Among the goals of the guidelines are a good-faith attempt by all sides to promote dialogue and clearly identify any project they undertake in the disputed region.
The South China Sea -- a 1.3 million square mile patch of the Pacific Ocean bracketed by China and several Southeast Asian nations -- is dotted with hundreds of largely uninhabited islands and coral atolls that are home to some of the world's most diverse marine life.
Also under its waves lie potentially huge reserves of natural gas and oil. A Chinese estimate suggests as much as 213 billion barrels of oil lie untapped in the South China Sea which, if true, would make it the largest oil reserve outside Saudi Arabia, according to the U.S. Energy Information Administration.
That prospect has cross-stitched the sea with competing claims from China, Vietnam, the Philippines, Malaysia, Brunei and Taiwan. A recent spate of incidents between Chinese and Vietnamese vessels in the sea has fueled a growing rift between the communist neighbors, creating strange bedfellows as Hanoi embraces closer military ties with historic foes in Washington.
In late May, the Vietnamese Ministry of Defense reported that a Chinese patrol boat slashed a submerged cable of a oil and gas survey ship operated by PetroVietnam, the state energy firm.
A similar incident happened on June 9 when a Chinese patrol boat cut cables from a Vietnamese ship doing seismic surveys off its southern coast, Vietnam's Foreign Ministry reported.
Beijing maintains that Vietnamese vessels have been illegally surveying in Chinese waters and harassing Chinese fishing boats.
Vietnam is not the only nation skirmishing with Chinese patrol boats.
The Philippines, on the western border of the South China Sea, also reported Chinese boats cutting cables of a survey ship and threatening to ram its boats in March, according to Manila's Foreign Ministry.
China claims both nations were exploring in disputed waters.

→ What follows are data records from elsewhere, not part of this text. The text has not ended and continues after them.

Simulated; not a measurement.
{"formula": "La6Cu2Ag", "space_group": "Immm", "property": "orbital make-up of the electronic states", "method": {"name": "r²SCAN, with Löwdin's projections of the states", "program": "our DFT code", "known_error": "In our tests on 61 crystals, our DFT code and VASP agreed within 0.05 eV on a centre and 1 point on a share nine times in ten, but another choice of orbitals often changes a share by 10 to 60% of itself, and typically moves a centre by 0.1 eV, or by 0.3 for an early metal's d and 0.7 for a metal's p."}, "notes": ["Our DFT code projects the states on free atoms' orbitals, made orthogonal by Löwdin's method, and our own script averages over energy, so counts and shares are approximate.", "A shell's centre is the mean energy of the middle 80% of its filled states, over all its element's atoms, and its marks are the means around their 10% and 90% points. Its count includes its share of the bonds, so a formally empty shell has one too.", "Energies are from the Fermi level, and states are counted down to −12 eV, or −17 for La 5d. A shell may have gaps between its marks, so its centre is a mean and needn't be a level. Weight in a distant band can pull a mark far out, and the centre too.", "Densities of states are of both spins, and are converged to about 5%, except beside narrow peaks and in dips. Those at the Fermi level are averaged over about 0.1 eV, so beside a steep edge they take in its tail.", "The rest of the states lies in shells that aren't named, such as most elements' outer s, or in no orbital, as between the atoms. Most metals' empty p shells aren't projected on, so their neighbours' counts and shares take in part of that weight.", "The d shell of La is wide enough to take in part of the neighbours' states, so its weight in the filled states and at the Fermi level can be too high.", "The f shell of La is empty in the free atom, so its count is mixed in from other states, and its weight in the filled states and at the Fermi level depends much on the projection."], "values": {"filled_shells": {"La 5d": {"electrons_per_atom": 2.3, "centre_eV": -1.28, "lower_mark_eV": -3.6, "upper_mark_eV": -0.2}, "La 4f": {"electrons_per_atom": 0.1, "centre_eV": -1.14, "lower_mark_eV": -3.7, "upper_mark_eV": -0.1}, "Cu 3d": {"electrons_per_atom": 9.6, "centre_eV": -3.36, "lower_mark_eV": -3.7, "upper_mark_eV": -3.0}, "Ag 4d": {"electrons_per_atom": 9.7, "centre_eV": -5.06, "lower_mark_eV": -5.3, "upper_mark_eV": -4.8}}, "states_at_the_fermi_level_per_eV_per_atom": 1.12, "mean_states_per_eV_per_atom_in_ranges_from_the_fermi_level": {"−1.5 to 0 eV": 0.94, "−0.3 to 0 eV": 1.02, "0 to 0.3 eV": 1.26, "0 to 1.5 eV": 1.6}, "shares_at_the_fermi_level_percent": {"La 5d": 74, "La 4f": 7, "Cu 3d": 2, "Ag 4d": 1, "the rest": 16}, "states_at_the_fermi_level_per_eV_per_atom_of_its_element": {"La 5d": 1.25, "La 4f": 0.12, "Cu 3d": 0.1, "Ag 4d": 0.082}}, "structure": {"cell": {"a": 9.957, "b": 10.258, "c": 10.518}, "sites": [["La", "8l", 0, 0.3152, 0.2493], ["La", "8m", 0.1908, 0, 0.1715], ["La", "8n", 0.2767, 0.3284, 0], ["Cu", "4g", 0, 0.1517, 0], ["Cu", "4i", 0, 0, 0.3812], ["Ag", "2b", 0, 0.5, 0.5], ["Ag", "2d", 0.5, 0, 0.5]], "relaxed_in": "r²SCAN", "starting_structure": "a calculated one from the Alexandria database"}, "ground_state": {"method": "r²SCAN", "program": "our DFT code", "energy_above_hull_meV_per_atom": 31, "magnetic_order": "none"}, "notes_on_the_results": {"notes": ["Within 1.5 eV of the Fermi level the density of states, per eV and atom and averaged over about 0.1 eV, is highest (2.31) at the upper end of that range. Within 1.5 eV of the Fermi level it is lowest (0.78) at −1.40 eV."]}, "run_times": {"this_property": ["Our DFT code, r²SCAN single point with density of states (18 atoms, 5×5×5 k-mesh, 9×9×9 k-mesh for the density of states): 2.4 min on 16 vCPUs (Intel Xeon)."]}}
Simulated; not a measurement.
{"formula": "Mg6SeS5", "space_group": "C2/m", "property": "band gap under pressure", "method": {"name": "r²SCAN, from cells of slightly less and more volume with the shape and atoms relaxed, at 0 K", "program": "dft", "known_error": "In our tests of r²SCAN on nine mostly stiff crystals without moments, the gap's dE/d ln V was on average 1.0 eV from the measured one and its dE/dP 7 meV per GPa, though a soft crystal's error per GPa can be many times that."}, "notes": ["The remaining notes are on the crystal's structure and ground state.", "The gap in r²SCAN is typically 20 to 30% too narrow, by our tests."], "values": {"gap_slope_with_pressure_meV_per_GPa": 26.4, "gap_slope_with_log_volume_eV": -2.04, "least_direct_gap_slope_with_log_volume_eV": -2.5, "hydrostatic_bulk_modulus_GPa": 77.0}, "structure": {"cell": {"a": 6.431, "b": 11.138, "c": 6.429, "beta": 109.48}, "sites": [["Mg", "4i", 0.2569, 0, 0.7463], ["Mg", "8j", 0.245, 0.3293, 0.7474], ["Se", "2a", 0, 0, 0], ["S", "2d", 0, 0.5, 0.5], ["S", "4g", 0, 0.3336, 0], ["S", "4h", 0, 0.1667, 0.5]], "relaxed_in": "r²SCAN", "starting_structure": "a calculated one from the Alexandria database"}, "ground_state": {"method": "r²SCAN", "program": "dft", "energy_above_hull_meV_per_atom": 9, "band_gap_eV": 3.23, "magnetic_order": "none"}, "notes_on_the_results": {"notes": ["With 2% less and more volume (steps of 0.02 in ln V), and the shape and atoms relaxed, the pressure changes by +1.60 and −1.48 GPa, which is a bulk modulus of 77.0 GPa. Each 1% of volume changes a by 0.33%, b by 0.34% and c by 0.33%, and the angles too.", "The r²SCAN gap changes by +40 meV when squeezed and by −41 meV when stretched, so dE/d ln V is −2.04 eV and dE/dP is 26.4 meV per GPa.", "The least direct gap changes by +49 meV when squeezed and by −51 meV when stretched, so its dE/d ln V is −2.50 eV and its dE/dP is 32.4 meV per GPa."]}, "run_times": {"this_property": ["r²SCAN relaxation in a fixed cell, 7 runs (12 atoms, 192 k-points): from 8 s (1 step) to 42 s (3 steps) on 16 vCPUs, summing to 2.8 min.", "r²SCAN single point with band energies, 3 runs (12 atoms, 36 k-points, bands at 58 k-points): 8 to 9 s each on 4 vCPUs (AMD EPYC), summing to 25 s.", "Together these used 46 vCPU-minutes."]}}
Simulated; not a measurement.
{"formula": "La2Pd3PtP4", "space_group": "P-4m2", "property": "plasma frequency and Fermi velocity", "method": {"name": "r²SCAN", "program": "The DFT code and BoltzTraP2 26.3.1", "known_error": "In our tests on 28 metals, its plasma frequencies missed the measured ones by 13% in the median and were mostly too high, most of all in the magnets Fe and FeSn, at 1.7 and 2.6 times the measured."}, "notes": ["BoltzTraP2 interpolated the bands from 720 irreducible k-points. The sums over the Fermi surface are at 300 K, without spin–orbit coupling. The plasma frequency is Drude's, unscreened. All electrons are taken to have one mean free path λ, which isn't calculated. Correlations that make electrons heavier are left out."], "structure": {"cell": {"a": 4.353, "c": 9.516}, "sites": [["La", "2g", 0, 0.5, 0.2551], ["Pd", "1a", 0, 0, 0], ["Pd", "2g", 0, 0.5, 0.6137], ["Pt", "1b", 0.5, 0.5, 0], ["P", "1c", 0.5, 0.5, 0.5], ["P", "1d", 0, 0, 0.5], ["P", "2g", 0, 0.5, 0.8697]], "relaxed_in": "r²SCAN", "starting_structure": "a calculated one from the Alexandria database"}, "values": {"plasma_frequency_eV": 3.82, "rms_fermi_velocity_1e5_m_per_s": 5.91, "resistivity_times_mean_free_path_1e-16_ohm_m2": 20.6, "lowest_plasma_frequency_eV": 2.52, "highest_plasma_frequency_eV": 4.32, "resistivity_times_mean_free_path_along_best_axis_1e-16_ohm_m2": 15.8, "resistivity_times_mean_free_path_along_worst_axis_1e-16_ohm_m2": 52.6}, "ground_state": {"method": "r²SCAN", "program": "dft", "energy_above_hull_meV_per_atom": 101, "magnetic_order": "none"}, "notes_on_the_results": {"notes": ["The plasma frequency is 4.32 eV in the ab plane and 2.52 along c, with a root mean square of 3.82. On their own k-mesh, these sums have 0.29 states per eV and atom at the Fermi level.", "The resistivity times λ is 15.8 × 10⁻¹⁶ Ω m² in the ab plane and 52.6 along c, with a harmonic mean of 20.6."]}, "run_times": {"this_property": ["r²SCAN single point with band energies (10 atoms, 256 k-points, bands at 50 k-points): 19 s on 4 vCPUs (AMD EPYC).", "r²SCAN single point with band energies, 6 runs (10 atoms, 256 k-points): from 12 s (bands at 126 k-points) to 35 s (bands at 320 k-points) on 16 vCPUs (AMD EPYC), summing to 2.4 min.", "BoltzTraP2, band interpolation and Boltzmann transport, 4 runs (10 atoms, 6 bands): from 3 s (50 irreducible k-points) to 9 s (720 irreducible k-points) on 4 vCPUs (AMD EPYC), summing to 21 s.", "Together these used 41 vCPU-minutes."]}}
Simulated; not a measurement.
{"formula": "AgCoO2", "space_group": "P6_3/mmc", "property": "dielectric response", "method": {"name": "r²SCAN+U (U = 2.3 eV on Co) perturbation theory, at 0 K", "program": "dft", "known_error": "In our tests against measurements, in r²SCAN without a U, electronic permittivities over 5, in transition metals' compounds, were typically 16% too high (12 crystals), and static ones under 20 in those compounds were 13% off (10, mostly measured at room temperature)."}, "notes": ["The indices and the reflectance, at normal incidence, hold well below the gap and above the vibrations, and the polarisability is by Clausius and Mossotti's relation. A single permittivity is a mean over directions, and the single index and the reflectance follow from the mean electronic permittivity. The principal indices are listed lowest first, and the birefringence is their spread.", "Tensors have x along a and y in the plane of a and b, and a Born tensor is that of the atom at its site's listed position, with a row for each direction of the field.", "The listed frequencies are harmonic, at Γ and transverse, with each degenerate set given once. Stability away from Γ wasn't calculated.", "The remaining notes are on the crystal's structure and ground state.", "r²SCAN+U puts Cu's and Ag's filled d levels too high, so such a compound's gap is typically 0.8 to 1.5 eV too narrow, and can close."], "values": {"static_permittivity": 10.7, "electronic_permittivity": 8.47, "ionic_permittivity": 2.22, "refractive_index": 2.91, "principal_refractive_indices": [2.787, 2.969, 2.969], "birefringence": 0.182, "reflectance_below_the_gap": 0.239, "electronic_polarisability_Å3_per_formula_unit": 7.43, "static_permittivity_tensor": [[11.6, 0, 0], [0, 11.6, 0], [0, 0, 8.86]], "electronic_permittivity_tensor": [[8.82, 0, 0], [0, 8.82, 0], [0, 0, 7.77]], "born_charges_e": [{"site": "Ag", "mean": 1.17, "tensor": [[0.76, 0, 0], [0, 0.76, 0], [0, 0, 2.0]]}, {"site": "Co", "mean": 2.28, "tensor": [[3.04, 0, 0], [0, 3.04, 0], [0, 0, 0.76]]}, {"site": "O", "mean": -1.73, "tensor": [[-1.9, 0, 0], [0, -1.9, 0], [0, 0, -1.38]]}], "infrared_active_frequencies_cm-1": [90, 299, 594, 685], "permittivity_that_each_adds": [0.56, 0.17, 1.3, 0.2], "other_optical_frequencies_cm-1": [39, 61, 188, 219, 506, 515, 585, 658, 686, 689], "highest_polar_longitudinal_frequency_cm-1": 711}, "structure": {"cell": {"a": 2.867, "c": 12.254}, "sites": [["Ag", "2c", "1/3", "2/3", 0.25], ["Co", "2a", 0, 0, 0], ["O", "4f", "1/3", "2/3", 0.0784]], "relaxed_in": "r²SCAN+U (U = 2.3 eV on Co)", "starting_structure": "a calculated one from the Materials Project"}, "ground_state": {"method": "r²SCAN+U", "program": "dft", "energy_above_hull_meV_per_atom": 0, "magnetic_order": "none"}, "notes_on_the_results": {"notes": ["Of the 2.22 that the ions add to the mean permittivity, 1.30 comes from the vibration at 594 cm⁻¹ (kinetic energy 68% O and 32% Co), 0.56 from that at 90 cm⁻¹ (46% Ag, 38% Co and 16% O) and 0.20 from that at 685 cm⁻¹ (76% O and 23% Co). The polar vibrations' mean frequency, weighted by what each adds and taken over inverse squares, is 171 cm⁻¹.", "The lowest optical vibration's kinetic energy is 66% Co and 34% O, and the highest one's 96% O.", "The structure's symmetry forbids piezoelectricity."]}, "run_times": {"this_property": ["r²SCAN+U DFPT Γ-point phonons, permittivity and Born charges with their ground state (8 atoms, 300 k-points, 400-point k-mesh for the field's response in a reduced basis): 97 s on 16 vCPUs (AMD EPYC)."]}}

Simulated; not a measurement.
{"formula": "Hg(NH2)Cl", "space_group": "Pmma", "property": "band gap", "method": {"name": "HSE06, without phonons or spin–orbit coupling, but for the values that name the coupling", "program": "dft", "known_error": "In our tests on 150 semiconductors to which it gave 1 to 4 eV, HSE06 missed the measured gap by 0.3 eV on average, and was up to about 1 eV too narrow in ionic ones."}, "notes": ["The change that spin–orbit coupling makes to the gap is from HSE06 made self-consistent with it.", "Coordinates of k are in the reciprocal axes of the conventional cell."], "values": {"band_gap_eV": 3.88, "gap_type": "indirect", "valence_top_at": "zone-boundary point k = (0, 0.5, 0.5)", "conduction_bottom_at": "Γ", "least_direct_gap_eV": 3.98, "least_direct_gap_at": "Γ", "band_gap_with_spin_orbit_eV": 3.87, "least_direct_gap_with_spin_orbit_eV": 3.97}, "structure": {"cell": {"a": 6.742, "b": 4.363, "c": 5.079}, "sites": [["Hg", "2a", 0, 0, 0], ["N", "2e", 0.25, 0, 0.2395], ["H", "4k", 0.25, 0.1875, 0.3613], ["Cl", "2f", 0.25, 0.5, 0.7226]], "relaxed_in": "r²SCAN+rVV10", "starting_structure": "a calculated one from the Materials Project"}, "ground_state": {"method": "r²SCAN+rVV10", "program": "dft", "energy_above_hull_meV_per_atom": 124, "band_gap_eV": 2.94, "band_gap_with_spin_orbit_eV": 2.92, "magnetic_order": "none"}, "run_times": {"this_property": ["HSE06 single point with band energies, 2 runs (10 atoms, bands at 1 k-point): 9 s (24 k-points) and 12 s (64 k-points) on 16 vCPUs (AMD EPYC).", "HSE06+SOC single point with band energies (10 atoms, 24 k-points, bands at 1 k-point): 38 s on 16 vCPUs (AMD EPYC).", "Together these used 16 vCPU-minutes."]}}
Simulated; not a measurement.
{"formula": "Y6Al2O", "space_group": "Fm-3m", "property": "surface energy and work function", "of": {"face": "(1 0 0)", "terminations": ["Y4O, with Y2Al2 at 2.39 Å beneath it as cut", "Y2Al2, with Y4O at 2.39 Å beneath it as cut"]}, "method": {"name": "r²SCAN on a slab", "program": "dft", "known_error": "In our r²SCAN tests on four faces of Fe and Ni, work functions were 0.25 to 1.0 eV too low, and Fe's mean surface energy matched measurement; other magnets' are untested."}, "notes": ["The slab was started in the crystal's magnetic order, and no other was tried at the face.", "The surface stress is rough: in our test on one face of a metal, it went from 0.8 to 1.9 N/m with the mesh and the thickness.", "The cut breaks 17.5 Y–Al (3.38 to 3.39 Å), 17.5 Y–Y (3.34 to 3.42 Å) and 2.2 Y–O (2.37 Å) bonds per nm², for the two new faces together.", "The slab's two sides differ, so its energy and stress are their means, and any pair of numbers is in the order of the terminations.", "The slab is bare and stoichiometric. A learned potential (PET-OMat) chose its cut and starting positions, from which r²SCAN relaxed it, with its middle held. A reconstruction may have been missed, and no other thickness was tried."], "caution": "The crystal's structure or ground state is in some doubt; see the notes after the results.", "values": {"mean_surface_energy_J_per_m2": 1.02, "work_function_eV": [3.23, 2.79], "mean_tensile_surface_stress_averaged_over_directions_N_per_m": 1.4, "outer_atoms_move_out_from_slab_middle_A": [{"Y": -0.06, "O": 0.08}, {"Y": {"least": 0.05, "greatest": 0.21}, "Al": -0.29}]}, "structure": {"cell": {"a": 9.569}, "sites": [["Y", "24e", 0.2476, 0, 0], ["Al", "8c", 0.25, 0.25, 0.25], ["O", "4a", 0, 0, 0]], "relaxed_in": "r²SCAN", "starting_structure": "a calculated one from the Alexandria database", "slab": {"atoms": 54, "thickness_A": 14.4, "surface_cell": {"a": 6.75, "b": 13.56, "gamma": 90.0}}}, "ground_state": {"method": "r²SCAN", "program": "dft", "energy_above_hull_meV_per_atom": 77, "magnetic_order": "antiferromagnetic"}, "notes_on_the_results": {"notes": ["The remaining notes are on the crystal's structure and ground state.", "DFT often gives a metal weak moments that the real one lacks, so this one's may not be real.", "In its magnetic order, a distortion strains the crystal by up to 0.4%, which is averaged out in the structure that is given."]}, "run_times": {"this_property": ["The learned potential PET-OMat, first guess at the structure, which DFT may not use (18 atoms): 11 s on 4 vCPUs (Intel Xeon).", "The learned potential PET-OMat, screening and relaxations of candidate slabs, 4 runs: from 33 s (at most 96 atoms, 1 face) to 2.8 min (at most 96 atoms, 6 faces) on 16 vCPUs, summing to 4.6 min.", "r²SCAN relaxation in a fixed cell, 5 runs (spin-polarised, cell with vacuum): from 44 s (18 atoms, 36 k-points, 4 steps) to 10 min (72 atoms, 16 k-points, 8 steps) on 16 vCPUs (AMD EPYC), summing to 31 min.", "r²SCAN single point, 9 runs (spin-polarised): from 52 s (18 atoms, 64 k-points, cell with vacuum) to 7.6 min (72 atoms, 25 k-points, cell with vacuum) on 16 vCPUs (AMD EPYC), summing to 33 min.", "Together these used 18 vCPU-hours.", "These runs were for 5 cuts of its faces together."]}}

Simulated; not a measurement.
{"formula": "RbTiF5", "space_group": "Imma", "property": "effective masses", "method": {"name": "r²SCAN without spin–orbit coupling or phonons, as the bare bands' conductivity masses, averaged over each edge's carriers at 300 K", "program": "The DFT code and BoltzTraP2 26.3.1"}, "notes": ["A carrier's mass is the harmonic mean over directions.", "The distance to the next band is the least at one k-point, among the states within 0.1 eV of the edge.", "Values are capped at 50 mₑ. A heavier mass is only rough, and the interpolation's noise can make it far too light.", "Coordinates of k are in the reciprocal axes of the conventional cell.", "The remaining notes are on the crystal's structure and ground state.", "The gap of a halide in r²SCAN is typically 25 to 35% too narrow, by our tests."], "caution": "Some of these results are doubtful; see the notes after them.", "values": {"electron_mass_mₑ": 6.0, "electron_masses_by_direction_mₑ": {"along a": 2.0, "along b": "over 50", "along c": "over 50"}, "electron_density_of_states_mass_mₑ": 16, "effective_density_of_conduction_states_at_300_K_per_cm3": 1.5e+21, "conduction_bottom_at": "Γ", "distance_to_the_next_conduction_band_eV": 0.02, "hole_mass_mₑ": 5.0, "hole_masses_by_direction_mₑ": {"along b": 3.3, "along c": 3.4, "along a": "over 50"}, "hole_density_of_states_mass_mₑ": 8.9, "effective_density_of_valence_states_at_300_K_per_cm3": 6.6e+20, "valence_top_at": "zone-boundary point k = (0, 1, 0)", "distance_to_the_next_valence_band_eV": 0.19}, "structure": {"cell": {"a": 7.729, "b": 7.989, "c": 7.901}, "sites": [["Rb", "4e", 0, 0.25, 0.7275], ["Ti", "4c", 0.25, 0.25, 0.25], ["F", "4e", 0, 0.25, 0.2932], ["F", "8g", 0.25, 0.0199, 0.25], ["F", "8i", 0.2144, 0.25, 0.0204]], "relaxed_in": "r²SCAN", "starting_structure": "a calculated one from the Alexandria database"}, "ground_state": {"method": "r²SCAN", "program": "dft", "energy_above_hull_meV_per_atom": 29, "magnetic_order": "none"}, "notes_on_the_results": {"notes": ["The conduction band comes within 0.02 eV of its bottom at the zone-boundary point k = (0, 1, 0) too.", "Electrons, whose edge lies at Γ: 2.05 mₑ along a, 81 along b and over 470 along c, with a harmonic mean of 5.98. Their band comes within 0.02 eV of that edge at the zone-boundary point k = (0, 1, 0), where the gap counts as direct. Their density-of-states mass, with all bands and valleys, is 15.6 mₑ. At the edge's own wavevector, the next band lies 0.04 eV higher. Among the states within 0.1 eV of the edge, that vertical distance falls to about 0.02 eV.", "Holes, whose edge lies at the zone-boundary point k = (0, 1, 0): 3.28 mₑ along b, 3.37 along c and 410 along a, with a harmonic mean of 4.97. Their density-of-states mass, with all bands and valleys, is 8.89 mₑ. At the edge's own wavevector, the next band lies 0.45 eV lower. Among the states within 0.1 eV of the edge, that vertical distance falls to about 0.19 eV.", "The remaining notes are on the crystal's structure and ground state.", "The crystal lies 29 meV per atom above another structure of this formula, one built by analogy with a form of RbCrF₅, in space group Pmc2_1."], "on_the_method": {"known_error": "We have no test on bands as narrow as its electrons' and holes', whose masses depend strongly on the functional, and whose real carriers often hop as small polarons."}}, "run_times": {"this_property": ["r²SCAN single point with band energies (14 atoms, 32 k-points, bands at 46 k-points): 20 s on 4 vCPUs (Intel Xeon).", "r²SCAN single point with band energies, 4 runs (14 atoms, 32 k-points): from 21 s (bands at 265 k-points) to 35 s (bands at 320 k-points) on 16 vCPUs (Intel Xeon), summing to 1.9 min.", "BoltzTraP2, band interpolation and Boltzmann transport (14 atoms, 7 bands, 545 irreducible k-points): 6 s on 4 vCPUs (AMD EPYC).", "Together these used 32 vCPU-minutes."]}}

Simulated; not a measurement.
{"formula": "CsNO3", "space_group": "Pmmn", "property": "refractive index and optical absorption", "method": {"name": "r²SCAN by independent particles, moved to HSE06's gap, without excitons, local fields, phonons or spin–orbit coupling", "program": "dft", "known_error": "In our tests on 54 crystals with direct gaps over 1.2 eV, it missed the refractive index measured below the gap by 3% on average, while Abbe numbers were about a quarter too high, and absorption near the edge was often only half the measured."}, "notes": ["Local fields, which are strong in a molecule or a molecular ion, would lower the index most along its bonds, and can halve the birefringence.", "The nitrate ion also absorbs light near 4.1 eV, by an excitation within the ion, which a band gap leaves out (in water at 303 nm: Holliman et al., 2017, Sci. Rep. 7, 11105).", "Coordinates of k are in the reciprocal axes of the conventional cell.", "The remaining notes are on the crystal's structure and ground state.", "The gap in r²SCAN is typically 20 to 30% too narrow, by our tests."], "structure": {"origin_choice": 2, "cell": {"a": 5.591, "b": 6.173, "c": 5.087}, "sites": [["Cs", "2a", 0.25, 0.25, 0.0991], ["N", "2b", 0.25, 0.75, 0.4921], ["O", "2b", 0.25, 0.75, 0.245], ["O", "4e", 0.25, 0.5741, 0.6153]], "relaxed_in": "r²SCAN", "starting_structure": "a calculated one from the Materials Project"}, "values": {"refractive_index_at_long_wavelengths": 1.6, "electronic_permittivity": 2.57, "refractive_index_at_589_nm": 1.62, "refractive_index_at_589_nm_by_polarisation": {"along a": 1.46, "along b": 1.7, "along c": 1.69}, "birefringence_at_long_wavelengths": 0.217, "birefringence_at_589_nm": 0.233, "abbe_number": 47, "onset_of_direct_absorption_at_1_per_μm_eV": 6.48, "onset_above_band_gap_eV": 1.25, "onset_of_direct_absorption_at_10_per_μm_eV": 6.55, "direct_absorption_at_589_nm_per_μm": 0, "efficiency_of_an_ideal_solar_cell_0.5_μm_thick_by_direct_absorption_percent": 0.0}, "measured": ["Measured on CsNO3 (hexagonal, P31): refractive index 1.55.", "Measured on CsNO3 (P31): refractive index 1.55 (at 589 nm, in the basal plane, 298 K).", "Measured on CsNO3 (trigonal, P31m): refractive index 1.56 (at 589 nm, along c)."], "ground_state": {"method": "r²SCAN", "program": "dft", "energy_above_hull_meV_per_atom": 0, "magnetic_order": "none"}, "notes_on_the_results": {"notes": ["Every transition is moved up by 1.50 eV, which makes the least direct gap 5.23 eV, as in HSE06. That is also its band gap.", "The transition across r²SCAN's least direct gap, at the zone-boundary point k = (0, 0, 0.5), is forbidden or nearly so: its Kane energy 2|p|²/m is under 0.01 eV. The first transition at that point whose mean Kane energy is 1 eV or more lies 1.27 eV higher.", "Direct absorption that is under 1 per μm, but can still matter in a thick piece, begins at the least direct gap of 5.23 eV.", "Some polarisation reaches 1 per μm at 6.47 eV, and at 6.82 eV all of them do, a spread of 0.36 eV. By axis, it is first reached at 6.82 eV along a, 6.47 eV along b and 6.75 eV along c.", "Up to 12 eV, the mean ε₂, smoothed, has peaks of 6.3 at 7.2 eV and 1.8 at 11.5 eV.", "The onsets share the error of HSE06's gap. In our tests on crystals other than halides to which it gave 4 to 6 eV, HSE06 missed 14 measured band gaps by 0.4 eV on average, nearly always too narrow, and 28 edges of absorption by as much, either way."]}, "run_times": {"this_property": ["HSE06 single point with band energies (10 atoms, 36 k-points, bands at 7 k-points): 11 s on 16 vCPUs (AMD EPYC).", "r²SCAN single point with independent-particle optics, 2 runs (10 atoms, 96 k-points): 10 s (1 k-point for the optics, 20 empty bands) and 2.2 min (36 empty bands) on 4 vCPUs (AMD EPYC).", "Together these used 12 vCPU-minutes."]}}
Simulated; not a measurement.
{"formula": "NiMnSnSe3", "space_group": "P2_1/m", "property": "Bader charges", "method": {"name": "r²SCAN+rVV10, with Bader's analysis of the density", "program": "our DFT code", "known_error": "In our tests on over 100 crystals, our DFT code's and VASP's mean charges of an element differed by 0.01 e in the median, and by about 0.3 e at most, in perchlorates, where our DFT code's match a calculation with all the electrons."}, "notes": ["Sites are numbered by element in the order of the structure's list, and are given only where an element's atoms differ by 0.05 e or more.", "A Bader charge is not an oxidation state: in a salt it's usually smaller, and in an alloy it also counts how the atoms share the space.", "Our own script averages the atoms' charges, and gives any maximum of the density on a bond between two like atoms of a non-metal or metalloid to those atoms.", "Electrons between the atoms, as in an electride, count as an atom's unless the density has a maximum there.", "The values leave out spin–orbit coupling.", "The remaining notes are on the crystal's structure and ground state.", "Without a U, r²SCAN+rVV10 can turn an insulating sulfide or selenide with moments into a metal, as r²SCAN did GaV₄S₈ in our tests, though most such metals had no gap in HSE06 either.", "r²SCAN+rVV10 can give a metal moments that are too large, or that the real one lacks, and can choose the wrong order."], "caution": "The crystal's structure or ground state is in some doubt; see the notes after the results.", "values": {"mean_charges_e": {"Ni": 0.25, "Mn": 1.16, "Sn": 0.99, "Se": -0.8}, "charges_of_unlike_sites_e": {"Se1": -0.9, "Se2": -0.96, "Se3": -0.55}, "mean_basin_volumes_Å3": {"Ni": 13.3, "Mn": 12.1, "Sn": 21.2, "Se": 28.1}}, "structure": {"cell": {"a": 7.708, "b": 3.962, "c": 8.723, "beta": 100.25}, "sites": [["Ni", "2e", 0.09, 0.25, -0.0203], ["Mn", "2e", 0.6595, 0.25, 0.64], ["Sn", "2e", 0.1658, 0.25, 0.7002], ["Se", "2e", 0.1197, 0.25, 0.3816], ["Se", "2e", 0.5725, 0.25, 0.3342], ["Se", "2e", 0.7782, 0.25, 0.9438]], "relaxed_in": "r²SCAN+rVV10", "starting_structure": "a calculated one from the Alexandria database"}, "ground_state": {"method": "r²SCAN+rVV10", "program": "our DFT code", "energy_above_hull_meV_per_atom": 98, "magnetic_order": "ferrimagnetic"}, "notes_on_the_results": {"notes": ["The remaining notes are on the crystal's structure and ground state.", "The crystal's relaxation moved far from the starting structure.", "The crystal's strongest bonds, judged by their lengths, formed layers before its relaxation, and now form a three-dimensional network."]}, "run_times": {"this_property": ["Our DFT code, r²SCAN+rVV10 single point with Bader charges (12 atoms, 360 k-points, spin-polarised): 2.1 min on 16 vCPUs (Intel Xeon)."]}}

China says it is not to blame.
"If you want to know why there is tension in South China Sea, I think you have to go and ask the country or countries that have made all the provocations," Cui Lei, China's vice minister of the Foreign Ministry, told CNN in a rare interview last month.
China claims there could be enough oil and gas to rival Saudi Arabia's reserves, but those claims have yet to be proven, according to a U.S. Energy Information Administration report. Still, there are enough proven wells in the South China Sea to tantalize the players, which explains why oil and gas survey vessels are at the heart of the recent incidents.
The smaller nations in the region are feeling the pressure to stake their claims for oil and fishing rights, or risk losing them to a more assertive China, analysts say.
"There's a sense coastal states like Vietnam and the Philippines need to use the economic area more urgently, so they need to catch more fish now, they need to discover more oil now," said James Manicom, an expert on maritime disputes at the Balsillie School of International Affairs in Waterloo, Canada.
At the heart of both disputes is a term of international maritime law known as "Exclusive Economic Zone," where nations are allowed sole rights to fish and develop resources within 200 nautical miles of a country's shores. That has created interest in nations' grabbing uninhabited islands -- often little more than rocky atolls -- to extend their zone.
China lays the broadest claim, covering all of the Spratly Islands in the southern part of the ocean and Paracel Islands to the north -- essentially most of the South China Sea. Taiwan and Vietnam also claim the entirety of both island groups, while Malaysia, Brunei and the Philippines say they own part of the Spratlys. All but Brunei occupy some of the disputed islands with naval bases, airstrips and even resorts.
The United States waded into the water dispute a year ago when Clinton attended the annual defense meeting in Singapore. Clinton rattled Beijing when she offered to mediate the dispute and suggested a peaceful outcome was in the United States' national interests. At the time, Chinese Foreign Minister Yang Jiechi called Clinton's comments "an attack on China."
The shipping lanes of the South China Sea are among the busiest in the world and a vital lifeline for China's growing hunger for commodities such as oil, natural gas and iron ore.
To hedge against a more assertive China, Southeast Asian nations are turning to Washington. Vietnam and the United States announced a new round of joint military exercises, and the United States recently held joint drills with the Philippines.